Recently Belgian reedist Joachim Badenhorst has gone from being one young unknown player tapped by Han Bennink for his band, to an in-demand stylist. Today the Antwerp native is as likely to turn up on traditional dates with vocalists and guitars as idiosyncratic all-improv sessions. These CDs suggest the tale of youth who must choose between doors concealing either an attractive woman or a ferocious tiger. Badenhorst sometimes chooses the wrong portal. Through one symbolic door on Erasing Borders he plays with two Argentineans-in-Amsterdam, guitarist Guillermo Celano and drummer Marcos Baggiani and Dutch bassist Clemens van der Feen, seven Celano compositions reflecting the human and ecological consequences of our lifestyle. Behind the other door is FLOCK, which matches Badenhorst with Belgian guitarist/banjoist Ruben Machtelinckx, who composed all the soothing tracks, Icelandic guitarist Hilmar Jensson and Belgian bassist Nathan Wouters. While some might dispute which door is which, the distinction is that as a composer, Celano wants to challenge the status quo; Machtelinckx wants to cheer it.

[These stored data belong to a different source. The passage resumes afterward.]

Within DFT (r2SCAN), a Ga atom (neighbours O at 1.81, 1.85, 1.85 and 1.93 Å; nearest metal Zn at 2.88 Å; 6.28 Å from the defect) at an O vacancy holding one H (charge 0; as H on metal; the missing O was bonded to 1 In, 1 Ga and 1 Zn; nearest metals Zn at 1.8 Å, In at 2.4 Å, Ga at 2.8 Å, In at 3.2 Å and Zn at 3.4 Å) in low-density amorphous structure of InGaZnO4 at 5.53 grams per cubic centimetre (remark: not checked against measurements; a learned potential made the glass; it may ionize in a larger cell; this method's Ga and In couplings were 30 to 70% too small in two measured radicals; the isotropic part lacks core polarization; this form is never the stable one in HSE06) is found to have an isotropic ⁶⁹Ga hyperfine coupling of 66.8 MHz, a principal ⁶⁹Ga hyperfine value (smallest in size) of 65.2 MHz, a principal ⁶⁹Ga hyperfine value (middle in size) of 65.5 MHz and a principal ⁶⁹Ga hyperfine value (largest in size) of 69.6 MHz.
a-SiO2 (free OH termination) + 2.8 HF(ads)/nm² in a rearranged geometry (1.45 nm² cell) was studied in r2SCAN+rVV10 (remark: a rebuilt layer, which a real surface needn't reach; from a provisional projection; one patch of a glass that a learned potential made), where its mean ICOHP of the intact back bonds to Si before the modification (lifted surface O bonded to 1 H of the added atoms) equals -8.79 eV and its mean ICOHP of the intact back bonds to Si after the modification (lifted surface O bonded to 1 H of the added atoms) equals -8.89 eV.
The etch step *HfF2 + *O + HF(g) + H2O(g) → *HfF2-F + *O-H + H2O(g) (HF splitting its H-F bond over HfF2 and O, with H2O as the proton's relay) on fluorinated monoclinic HfO2(001), with 7.6 bridging F per nm² (1.06 nm² cell) was studied in rev-vdW-DF2//r2SCAN+rVV10 (remark: not checked against measurements; the surface is metastable, as it has a lower form), where its co-adsorption energy of both molecules before reaction (negative if bound) equals -1.85 eV, its reaction energy (from the separated reactants to the separated products) equals -1.43 eV, its reaction energy (from the separated reactants to the adsorbed products, before desorption) equals -2.05 eV and its desorption energy of the gaseous product equals 0.62 eV.
the gas-phase reaction Hf(NHtBu)(NMe2)3 → Hf(NMe2)3 + NHtBu was studied in a collision-limit estimate on r2SCAN-D4//PBE0-D3(BJ) (remark: not checked against measurements), where its log10 of an upper bound on the high-pressure rate constant in s⁻¹ (200 °C) equals -23.9, its log10 of an upper bound on the high-pressure rate constant in s⁻¹ (300 °C) equals -16.2 and its log10 of an upper bound on the high-pressure rate constant in s⁻¹ (400 °C) equals -10.8.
{"compound": "In5P3As2", "space_group": "Imm2, no. 44", "method": "HSE", "computed band-gap energy [eV]": 0.96, "expt.": "In5P3As2 (alloy, F-43m): band gap 0.93 eV (film, 4 K, photoluminescence)"}
{"compound": "CoCr2SnO6", "space_group": "R3, no. 146", "method": "TASK", "computed band-gap energy [eV]": 0.70}
{"compound": "BaMg2P2", "space_group": "P-3m1, no. 164", "method": "HSE", "computed band-gap energy [eV]": 1.79}
{"compound": "CaP", "space_group": "P-62m, no. 189", "method": "r2SCAN+D4", "computed band-gap energy [eV]": 0.61}
{"compound": "SrVO2", "space_group": "C2/m", "method": "PBEsol+DMFT", "computed band-gap energy [eV]": 2.63}
{"compound": "stannite Cu2HgSiTe4", "space_group": "I-42m, no. 121", "method": "OFR2", "remark": "doubtful: the gap is so narrow that the bands may be crossed or inverted", "computed band-gap energy [eV]": 0.13}
{"compound": "SnHg2ZnTe4", "space_group": "P-4m2, no. 115", "method": "DFT-LDA", "computed band-gap energy [eV]": 0.00}
{"compound": "TlHfS2Cl", "space_group": "P21/m, no. 11", "method": "r²SCAN", "computed band-gap energy [eV]": 1.73}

Simulation summary

SiP (R$\bar{3}$m, No. 166), at 1.5 GPa; GW (G0W0@HSE06); theoretical band gap: 0.9 eV; vs experiment: SiP (Cmc21) at ambient pressure: band gap = 1.71 eV
Sr-Au-Ga compound Sr$_{2}$Au$_{3}$Ga (Pmm2, No. 25); DFT-PBEsol; compression modulus: 57 GPa
beryllium cadmium oxide (BeCdO$_{2}$) (Pmn2$_{1}$, No. 31); DFT-PBEsol (remark: without LO-TO splitting); maximum zone-center phonon frequency (no LO-TO splitting): 816 1/cm
CGe9Si2 (P3m1); PET-MAD-S 1.6 (machine-learned potential) (remark: without LO-TO splitting); maximum zone-center phonon frequency (no LO-TO splitting): 626 1/cm
zirconium nitride (Zr$_{2}$N) (I4$_{1}$/amd, No. 141), +1.5% biaxial strain in the (001) plane; r2SCAN+SOC; cell volume per atom: 17 Å³ per atom
HfGeO4 (C2/m); DFT-HSE06; mean Hf-site bond distance (CN = 6): 2.089 Å
Sc-Hg-Ga compound Sc$_{3}$HgGa$_{2}$ (P4/mmm, No. 123); PET-OMAD-S (machine-learned potential); Voigt–Reuss–Hill shear modulus: 33.01 GPa; polycrystalline Young's modulus (Hill): 87.17 GPa; elastic modulus C$_{11}$: 98.10 GPa; elastic modulus C$_{12}$: 68.92 GPa; elastic modulus C$_{13}$: 74.92 GPa; elastic modulus C$_{33}$: 94.36 GPa
Ga$_{4}$Se$_{3}$S$_{5}$ (P1, No. 1), -2.4% biaxial strain in the (001) plane; DFT-HSE06; theoretical band gap: 1.9 eV
LaLuSi$_{2}$O$_{7}$ (C2, No. 5); MACE-MPA-0 (machine-learned potential); compression modulus: 130 GPa
Ru-Rh-Zn-Sn compound RuRhZnSn (F$\bar{4}$3m, No. 216); HSEsol (remark: doubtful: differences from other cells or methods may come from unequal k-meshes, smearings or other settings; without LO-TO splitting); maximum zone-center phonon frequency (no LO-TO splitting): 219 1/cm
SbAsN$_{6}$ (R3, No. 146); DFT-PBEsol (remark: without LO-TO splitting); maximum zone-center phonon frequency (no LO-TO splitting): 908 1/cm
Rh-Cu compound RhCu (P4/mmm, No. 123); DFT-PBEsol; theoretical band gap: 0.0 eV
tantalum zirconium carbide (TaZr$_{3}$C$_{4}$) (Pm$\bar{3}$m, No. 221); r2SCAN-L; theoretical band gap: 0.0 eV
CaLa2Se3 (P-3m1), on the lattice of BaLa2Se3; DFT-r2SCAN; e-ph resistivity at room temperature (I ∥ ab): 57.75 micro-ohm cm; phonon resistivity ρ$_{ph}$ parallel to c at room temperature: 786.6 micro-ohm cm; electron-phonon interaction constant lambda: 0.388; electronic mean free path ℓ at room temperature: 4.417 nm
Ir2Ni (P-3m1), +2% uniaxial strain along [11-20], other dimensions held; DFT-HSE06; lowest zone-center optical phonon frequency (negative if imaginary): 89.83 1/cm
MgGa$_{2}$SiO$_{6}$ (R3, No. 146); WC; cell volume per atom: 9 Å³ per atom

formula; space group; system; functional; lowest ω_opt(Γ) (< 0 if imaginary) [cm⁻¹]
Cd₆HfO₈; #225; with the lattice vectors of Ca₆HfO₈; HISS; 43.34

Formula  Space group  Method  Result
RbNaFe2I8  P-3  r2SCAN+U+rVV10  in-plane (ab) hole effective mass 3.7 m0; hole effective mass along the c axis 5.1 m0
BeGd₂EuO₅  P2₁/c  r2SCAN shifted to the HSE06 gap  static refractive index n(0) 2.09; high-frequency dielectric constant ε_∞ 4.37; n(589 nm) 2.18; optical anisotropy Δn in the long-wavelength limit 0.054; optical birefringence at 589 nm 0.073; Abbe value 9.9
CaCuTiP₃O₁₂  R3c  r²SCAN  mean Bader atomic volume of calcium 13.1 Å³; mean Bader atomic volume of copper 7.5 Å³; mean Bader atomic volume of titanium 6.8 Å³; mean Bader atomic volume of phosphorus 2.8 Å³; mean Bader atomic volume of oxygen 15.7 Å³
FeSc₂  C2/m  r²SCAN  volume per atom 20.2 Å³ per atom
GaMg₂Li  Fm-3m  r²SCAN  K_0 45 GPa
CrF5  C2/c  r2SCAN+U+rVV10  effective electron mass along a* 5.5 m0; electron effective mass m_e* along the b direction 6.3 m0; electron effective mass along the c axis 7.0 m0
In₂Zn₂CaBa  P-3m1  r²SCAN  plasma energy ħω_p 3.57 eV; √⟨v_F²⟩ 6.05 ×10⁵ m/s; λ × ρ_0 24.9 ×10⁻¹⁶ Ω m²; lowest Drude plasma frequency 3.23 eV; largest principal plasma frequency 3.72 eV; ρλ product along the best axis 23.3 ×10⁻¹⁶ Ω m²
Nb₆CaCs₂Cl₁₈  R-3  r2SCAN+rVV10  shortest Nb–Cl bond length 2.45 Å; shortest Ca–Cl bond length 2.75 Å; shortest Cs–Cl bond length 3.51 Å
ScYLa₂Se₆  P2₁/c  r2SCAN+rVV10  elastic tensor component C11 80.8 GPa; elastic tensor component C12 52.2 GPa; elastic tensor component C13 39.6 GPa; elastic tensor component C22 133 GPa; elastic tensor component C23 47.3 GPa; elastic tensor component C33 99.5 GPa
PdNi₄Sc₅  P4/mmm  r²SCAN  D(E_F) 0.64 per eV per atom
TiIn₃Y₃S₈  R-3m  r2SCAN+rVV10  volume per atom 25.1 Å³ per atom
IrRu₂  Cmcm  r²SCAN  wavelength of the reflectance dip 670 nm; reflectance at the dip minimum 64 %
SmIr2Si2  I4/mmm  r²SCAN  elastic tensor component C11 330 GPa; elastic tensor component C12 145 GPa; elastic tensor component C13 99.6 GPa; elastic tensor component C33 283 GPa; elastic tensor component C44 116 GPa; elastic tensor component C66 154 GPa
CaCuF4  Pnc2  r2SCAN + spin-orbit coupling  spin magnetization μ₀M 0.16 T
MnV₂B₂  Immm  r²SCAN  real part of the dielectric constant at a wavelength of 633 nm -1.3; imaginary permittivity ε″ at 633 nm 22
Sr7CaIr2O12  R32  r²SCAN  rate of change of the band gap with pressure -10.2 meV/GPa; calculated dE_g/d ln V 1.11 eV; calculated derivative of the smallest direct gap with respect to ln V 0.83 eV; d ln M/d ln V 0.07; inverse volume compressibility 109 GPa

Computed values

monoclinic Mg₂Rh₂Ga₃ (C2/m, monoclinic) | r2SCAN | mean atomic volume: 16.6 Å3/atom
hexagonal Ca₃CoGa₃Ge₂ (P-62m, hexagonal) | r2SCAN | mean atomic volume: 19.9 Å3/atom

| Formula | Space group | Method | Remark | Formation energy referenced to the Fmmm phases of Cr₄Ni and Cr₄Pd [meV per atom] |
|---|---|---|---|---|
| PdNiCr₈ | Cmmm | GGA-PBEsol | doubtful: the cell and its end members may not have kept one structure | -11.31 |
At the DFT-PBE level, Hf1 O6 Sr2 Zr1 (Amm2, no. 38) (remark: without LO-TO splitting) shows a highest Γ-point phonon frequency of 759 cm^-1. At the rigid-ion Morse (force field) level, O4 Si1 Sn1 (Ima2, no. 46) (remark: without LO-TO splitting) shows a highest Γ-point phonon frequency of 999 cm^-1. According to DFT (LDA), Sb2Te3 (R-3m) (remark: without LO-TO splitting) has a highest Γ-point phonon frequency of 168 cm^-1. Experimentally, Sb2Te3 (R-3m) has a highest zone-centre phonon of 166.4 cm⁻¹ (Raman). According to PET-OMAD-S (machine-learned potential), Ga1 N3 Y2 (P3m1, no. 156) (remark: without LO-TO splitting) has a highest Γ-point phonon frequency of 632 cm^-1. At the SevenNet-l3i5 (machine-learned potential) level, Al2 In1 N5 Sc2 (Immm, no. 71) (remark: without LO-TO splitting) shows a highest Γ-point phonon frequency of 707 cm^-1. According to DFT-PBEsol, Si1 Ti1 (Cmmm, no. 65) (uniaxial ε_[001] = +1.6%, ε$_{⊥}$ = 0) (remark: without LO-TO splitting) has a highest Γ-point phonon frequency of 347 cm^-1. At the MACE-MPA-0 (machine-learned potential) level, Gd1 La1 O8 V2 (I$\bar{4}$m2, no. 119) (remark: without LO-TO splitting) shows a highest Γ-point phonon frequency of 852 cm^-1. At the PBE+D3(BJ) level, WMoS2Se2 (P-6m2) (+1% biaxial strain in the (0001) plane, other dimensions held) (remark: without LO-TO splitting) shows a highest Γ-point phonon frequency of 419 cm^-1. According to MACE-MPA-0 (machine-learned potential), Co2 Fe5 Ni3 (P4/mmm, no. 123) (remark: without LO-TO splitting) has a highest Γ-point phonon frequency of 237 cm^-1. At the DFT-PBE level, Al1 Zn1 (R$\bar{3}$m, no. 166) (biaxially strained by +3% in the (0001) plane) (remark: without LO-TO splitting) shows a highest Γ-point phonon frequency of 274 cm^-1. According to SevenNet-l3i5 (machine-learned potential), cubic SbK$_{3}$ (remark: without LO-TO splitting) has a highest Γ-point phonon frequency of 117 cm^-1. According to PBE+D3(BJ), 6H-CdI$_{2}$ (P$\bar{3}$m1, no. 164) (under biaxial strain of +3% in the (0001) plane, other dimensions fixed) (remark: without LO-TO splitting) has a highest Γ-point phonon frequency of 135 cm^-1. According to PW91, H3 I1 Li4 O3 (P2$_{1}$/m, no. 11) (remark: without LO-TO splitting) has a highest Γ-point phonon frequency of 3508 cm^-1. At the MACE-MPA-0 (machine-learned potential) level, SiGe (Ama2) (+1% uniaxial strain along [010]) (remark: without LO-TO splitting) shows a highest Γ-point phonon frequency of 394 cm^-1. Measurements on Si0.5Ge0.5 (diamond-type random alloy, Fd-3m) find a highest zone-centre phonon of 490 cm⁻¹ (film, 300 K, Raman scattering). According to PBE+D3(BJ), As1 Br1 Mo1 (R3m, no. 160) (pressure: 0.5 GPa) (remark: without LO-TO splitting) has a highest Γ-point phonon frequency of 309 cm^-1. According to DFT-PBE, Al2 Nb1 Ru4 Ti1 (R$\bar{3}$m, no. 166) (remark: without LO-TO splitting) has a highest Γ-point phonon frequency of 310 cm^-1.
With DFT-r2SCAN, we obtain for Ca3Mg2Sb2Te2 (No. 15) an average volume per atom of 31 Å³ per atom.

With r2SCAN+rVV10, we obtain for MgInBr3 (No. 62) an average volume per atom of 28 Å³ per atom. In experiments on it, the volume is 28.69 Å³/atom (diffraction).

Calculations on SrCa2Si2O7 (No. 139) with DFT-r2SCAN yield an average volume per atom of 10 Å³ per atom.

With r2SCAN+rVV10, we obtain for NaLiPt2Al2 (No. 164) an average volume per atom of 15 Å³ per atom.

Calculations on PdCuZn2 (No. 59) with DFT-r2SCAN yield an average volume per atom of 13 Å³ per atom.

With r2SCAN+rVV10, we obtain for NbSiSb (No. 129) an average volume per atom of 18 Å³ per atom.

Calculations on cadmium chloride (CdCl2) (No. 166) with r2SCAN+D4 yield an average volume per atom of 25 Å³ per atom. As measured, CdCl2 (R-3m) has a volume of 24.94 Å³/atom (diffraction).

Calculations on TiOBr2 (C2/m) with HSE06+D3 yield an average volume per atom of 21 Å³ per atom.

Celano’s commitment is revealed in the four compositions which are the CD’s nucleus. Unlike obvious musical propagandists like Phil Ochs or Frederic Rzewski, Celano doesn’t use lyrics or melodrama to make his point. Instead his writing is concerned with nuance and suggestion. “The Immigrant” for instance, conveys unconscionable, nostalgia through a gentle Getzian interlude from Badenhorst’s tenor saxophone and ends with optimistic upward wafting guitar picking. Like a widower tying to decide whether to be stoic or sorrowful, Badenhorst’s plaintive clarinet convey one response to “Requiem for a Dying Planet”, while slashing guitar flanges provide a bellicose challenge. Buzzing guitar reverb and knob-twisting confirm that the paranoia targeted on “Paranoid” doesn’t extend to industrial-strength licks. Still the drum-guitar partnership that has characterized C.B.G. from its beginnings provide eventual relief as Baggiani’s tick-tock tones join Celano’s fluid pumps for a “Reveille”-like release. “War for Peace and Oil” builds from a spacious introduction to intense guitar clips and double-tongued clarinet buzzes to suggest the parameters of steadily worsening global challenges.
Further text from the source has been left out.